Matt McFarland’s development style features friendly cautions when he thinks something is crossing the line. He still gave me a great deal of freedom, to the point where I think I underutilized the potential there. The Cabal (comic-booky) chronicle is already a bit of an unusual sell to an RPG audience though, so maybe that’s for the best. It’s supers, but not big on point builds and highly specific powers. You don’t even make your own characters! Again, I wanted to get a sense of mythology and cohesiveness out of it that short treatments have trouble with, and I wanted it to be all Mage, even as it paid serious homage to comic classics.
Are we going to get any more of this stuff? I know Mirrors’ science fiction section was finished, fun to read and good to go. What about the postscripts in each book? What’s happening? Good question. I’d love to write something big about Woundgate, for instance, or work on that Mage archmastery book people have wanted for ages, but even though I know the World of Darkness isn’t shutting down and more electronic products are on the way, I don’t know what they’ll be, or how they fit into the larger plans CCP has for the brand. I write, and don’t plan on stopping.
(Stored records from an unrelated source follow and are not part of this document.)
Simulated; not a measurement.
{"formula": "AgIn2Ga2", "space_group": "P4/mbm", "property": "orbital make-up of the electronic states", "method": {"name": "r²SCAN, with Löwdin's projections of the states", "program": "our DFT code", "known_error": "In our tests on 61 crystals, our DFT code and VASP agreed within 0.05 eV on a centre and 1 point on a share nine times in ten, but another choice of orbitals often changes a share by 10 to 60% of itself, and typically moves a centre by 0.1 eV, or by 0.3 for an early metal's d and 0.7 for a metal's p."}, "notes": ["Our DFT code projects the states on free atoms' orbitals, made orthogonal by Löwdin's method, and our own script averages over energy, so counts and shares are approximate.", "A shell's centre is the mean energy of the middle 80% of its filled states, over all its element's atoms, and its marks are the means around their 10% and 90% points. Its count includes its share of the bonds, so a formally empty shell has one too.", "Energies are from the Fermi level, and states are counted down to −12 eV, or −17 for In 5s, In 5p, Ga 4s and Ga 4p. A shell may have gaps between its marks, so its centre is a mean and needn't be a level. Weight in a distant band can pull a mark far out, and the centre too.", "Densities of states are of both spins, and are converged to about 5%, except beside narrow peaks and in dips. Those at the Fermi level are averaged over about 0.1 eV, so beside a steep edge they take in its tail.", "The rest of the states lies in shells that aren't named, such as most elements' outer s, or in no orbital, as between the atoms. Most metals' empty p shells aren't projected on, so their neighbours' counts and shares take in part of that weight.", "These states are calculated without spin–orbit coupling, which would split In 5p."], "values": {"filled_shells": {"Ag 4d": {"electrons_per_atom": 9.7, "centre_eV": -5.14, "lower_mark_eV": -6.0, "upper_mark_eV": -4.1}, "In 5s": {"electrons_per_atom": 1.3, "centre_eV": -4.5, "lower_mark_eV": -8.8, "upper_mark_eV": -0.9}, "In 5p": {"electrons_per_atom": 1.7, "centre_eV": -4.0, "lower_mark_eV": -8.7, "upper_mark_eV": -0.6}, "Ga 4s": {"electrons_per_atom": 1.2, "centre_eV": -5.94, "lower_mark_eV": -9.5, "upper_mark_eV": -1.3}, "Ga 4p": {"electrons_per_atom": 2.1, "centre_eV": -3.64, "lower_mark_eV": -7.9, "upper_mark_eV": -0.6}}, "states_at_the_fermi_level_per_eV_per_atom": 0.39, "mean_states_per_eV_per_atom_in_ranges_from_the_fermi_level": {"−1.5 to 0 eV": 0.36, "−0.3 to 0 eV": 0.39, "0 to 0.3 eV": 0.36, "0 to 1.5 eV": 0.38}, "shares_at_the_fermi_level_percent": {"Ga 4p": 37, "In 5p": 29, "In 5s": 13, "Ga 4s": 10, "Ag 4d": 3, "the rest": 6}, "states_at_the_fermi_level_per_eV_per_atom_of_its_element": {"Ag 4d": 0.061, "In 5s": 0.13, "In 5p": 0.29, "Ga 4s": 0.1, "Ga 4p": 0.37}}, "structure": {"cell": {"a": 6.947, "c": 4.428}, "sites": [["Ag", "2a", 0, 0, 0], ["In", "4h", 0.1768, 0.6768, 0.5], ["Ga", "4g", 0.3666, 0.8666, 0]], "relaxed_in": "r²SCAN", "starting_structure": "a calculated one from the Alexandria database"}, "ground_state": {"method": "r²SCAN", "program": "our DFT code", "energy_above_hull_meV_per_atom": 123, "magnetic_order": "none"}, "notes_on_the_results": {"notes": ["Within 1.5 eV of the Fermi level the density of states, per eV and atom and averaged over about 0.1 eV, is highest (0.44) at +1.00 eV. Within 1.5 eV of the Fermi level it is lowest (0.32) at +0.55 eV."]}, "run_times": {"this_property": ["Our DFT code, r²SCAN single point with density of states (10 atoms, 200 k-points, 1,500-point k-mesh for the density of states): 36 s on 16 vCPUs (Intel Xeon)."]}}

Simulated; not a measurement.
{"formula": "KNbI3Cl3", "space_group": "R3m", "property": "band gap", "method": {"name": "HSE06, without phonons or spin–orbit coupling, but for the values that name the coupling", "program": "dft", "known_error": "We have no test on such crystals, and in our tests on other compounds of early transition metals HSE06 was usually wider than the measured gap, mostly an edge of absorption, by 0.4 to 1.0 eV."}, "notes": ["The change that spin–orbit coupling makes to the gap is from HSE06 made self-consistent with it.", "Coordinates of k are in the reciprocal axes of the conventional cell."], "caution": "The crystal's structure or ground state is in some doubt; see the notes after the results.", "values": {"band_gap_eV": 1.44, "gap_type": "direct", "valence_top_at": "Γ", "conduction_bottom_at": "Γ", "least_direct_gap_eV": 1.44, "band_gap_with_spin_orbit_eV": 1.18, "least_direct_gap_with_spin_orbit_eV": 1.18}, "structure": {"cell": {"a": 7.779, "c": 17.667}, "sites": [["K", "3a", 0, 0, 0], ["Nb", "3a", 0, 0, 0.2361], ["I", "9b", 0.1659, 0.8341, 0.3271], ["Cl", "9b", 0.1887, 0.8113, 0.8264]], "relaxed_in": "r²SCAN+rVV10", "starting_structure": "a calculated one, made by putting other elements into a structure from the Materials Project or the Crystallography Open Database and relaxing it with the learned potential PET-OMat"}, "ground_state": {"method": "r²SCAN+rVV10", "program": "dft", "energy_above_hull_meV_per_atom": 74, "band_gap_eV": 0.9, "band_gap_with_spin_orbit_eV": 0.67, "magnetic_order": "none"}, "notes_on_the_results": {"notes": ["The conduction bands are as low at the zone-boundary point k = (0, 0.5, 1), to within 0.01 eV.", "The remaining notes are on the crystal's structure and ground state.", "The crystal's relaxation moved far from the starting structure."]}, "run_times": {"this_property": ["HSE06 single point (8 atoms, 4×4×4 k-mesh): 33 s on 16 vCPUs (Intel Xeon).", "HSE06 single point with band energies (8 atoms, 16 k-points, bands at 1 k-point): 18 s on 16 vCPUs (Intel Xeon).", "HSE06+SOC single point with band energies (8 atoms, 16 k-points, bands at 1 k-point): 2.5 min on 16 vCPUs (Intel Xeon).", "Together these used 53 vCPU-minutes."]}}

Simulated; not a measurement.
{"formula": "TiCr2P3", "space_group": "Pm", "property": "Bader charges", "method": {"name": "r²SCAN, with Bader's analysis of the density", "program": "our DFT code", "known_error": "In our tests on over 100 crystals, our DFT code's and VASP's mean charges of an element differed by 0.01 e in the median, and by about 0.3 e at most, in perchlorates, where our DFT code's match a calculation with all the electrons."}, "notes": ["Sites are numbered by element in the order of the structure's list, and are given only where an element's atoms differ by 0.05 e or more.", "A Bader charge is not an oxidation state: in a salt it's usually smaller, and in an alloy it also counts how the atoms share the space.", "Our own script averages the atoms' charges, and gives any maximum of the density on a bond between two like atoms of a non-metal or metalloid to those atoms.", "Electrons between the atoms, as in an electride, count as an atom's unless the density has a maximum there.", "The remaining notes are on the crystal's structure and ground state.", "r²SCAN puts the magnetic metals Cr, Fe and Co too low in energy beside many of their compounds, so one that has been made can seem unstable, most of all where that element is among its competing phases.", "r²SCAN can give a metal moments that are too large, or that the real one lacks, and can choose the wrong order.", "r²SCAN's large moments on Cr made several metals' volumes over 5% too large in our tests."], "caution": "The crystal's structure or ground state is in some doubt; see the notes after the results.", "values": {"mean_charges_e": {"Ti": 1.52, "Cr": 1.06, "P": -1.21}, "charges_of_unlike_sites_e": {"P1": -1.22, "P2": -1.16, "P3": -1.12, "P4": -1.15, "P5": -1.15, "P6": -1.22, "P7": -1.36, "P8": -1.21, "P9": -1.19, "P10": -1.19, "P11": -1.22, "P12": -1.36}, "mean_basin_volumes_Å3": {"Ti": 9.5, "Cr": 10.1, "P": 20.0}}, "structure": {"cell": {"a": 5.759, "b": 3.502, "c": 17.777, "beta": 90.08}, "sites": [["Ti", "1a", 0, 0, 0], ["Ti", "1a", -0.0049, 0, 0.3358], ["Ti", "1a", 0, 0, 0.6678], ["Ti", "1a", 0.4973, 0, 0.6669], ["Cr", "1a", 0.4946, 0, 0.3268], ["Cr", "1a", 0.4977, 0, 1.0062], ["Cr", "1b", -0.0033, 0.5, 0.4951], ["Cr", "1b", 0.0033, 0.5, 0.166], ["Cr", "1b", -0.006, 0.5, 0.8393], ["Cr", "1b", 0.5032, 0.5, 0.5047], ["Cr", "1b", 0.4948, 0.5, 0.1684], ["Cr", "1b", 0.502, 0.5, 0.8308], ["P", "1a", 0.2445, 0, 0.7834], ["P", "1a", 0.2507, 0, 0.1161], ["P", "1a", 0.2646, 0, 0.4454], ["P", "1a", 0.736, 0, 0.8907], ["P", "1a", 0.7504, 0, 0.2189], ["P", "1a", 0.754, 0, 0.5518], ["P", "1b", 0.2438, 0.5, 0.6084], ["P", "1b", 0.2476, 0.5, 0.2788], ["P", "1b", 0.2688, 0.5, 0.9463], ["P", "1b", 0.7257, 0.5, 0.3885], ["P", "1b", 0.746, 0.5, 0.058], ["P", "1b", 0.7514, 0.5, 0.724]], "relaxed_in": "r²SCAN", "starting_structure": "a calculated one from the Materials Project"}, "ground_state": {"method": "r²SCAN", "program": "our DFT code", "energy_above_hull_meV_per_atom": 37, "magnetic_order": "antiferromagnetic"}, "notes_on_the_results": {"notes": ["The remaining notes are on the crystal's structure and ground state.", "The crystal's relaxation moved far from the starting structure.", "The crystal's structure is within 0.1 Å of space group P2/m."]}, "run_times": {"this_property": ["Our DFT code, r²SCAN single point with Bader charges (48 atoms, 120 k-points, spin-polarised): 6.6 min on 16 vCPUs (AMD EPYC)."]}}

They let you join the party because, as the Firesign Theater memorably said, “it doesn’t matter what you believe, it matters what you buy”. Or was that in the Illuminatus Trilogy? Maybe both.
I was pretty much allowed to do whatever I wanted, so the boot of editorial direction was hardly heavy. I’ll take editorial oversight over scenester consensus any day of the week.
I don’t even know what a scenester is, but they bought what you were sellin’, not what you felt about it. Similarly, I buy what authors write (toolkits, pbbbbt), not what the author thinks. After my current FATE kick, I’m definitely coming back to nWoD, and Mirrors will help a lot. Thanks for that.
The funny thing is that I didn’t write many “tools.” Hell, Mirrors had a section where everybody but me talked about their neat house rules and I talked about how the desire to have fun is weakness.
I don’t think you and I mean the same thing when we say “tools” then, because Woundgate seems to me to be an excellent tool for helping me create some compelling dark fantasy play, and your essay about putting authenticity as a major goal essentially says “Grab this tool, use it, dammit, pick it up, why won’t you use this fucking tool, do you not know how good it is?” Both seem perfectly in tune with my approach to gaming as personal assemblage from diverse techniques and ideas. You seem to think “tools” mean something else, maybe a computer program that always produces the same result every time? I donno.
I really dig Woundgate and would love to see it more developed given that I’m now one of those people with more money than time to work on my own.
Mirrors in general and the Mage Chronicler’s Guide are both great. I guess I’m happy with having rules options because, while I can come up with many myself quite well, other people often think of things I wouldn’t have thought of, so seeing a different angle is helpful. The not-templates are really neat, too.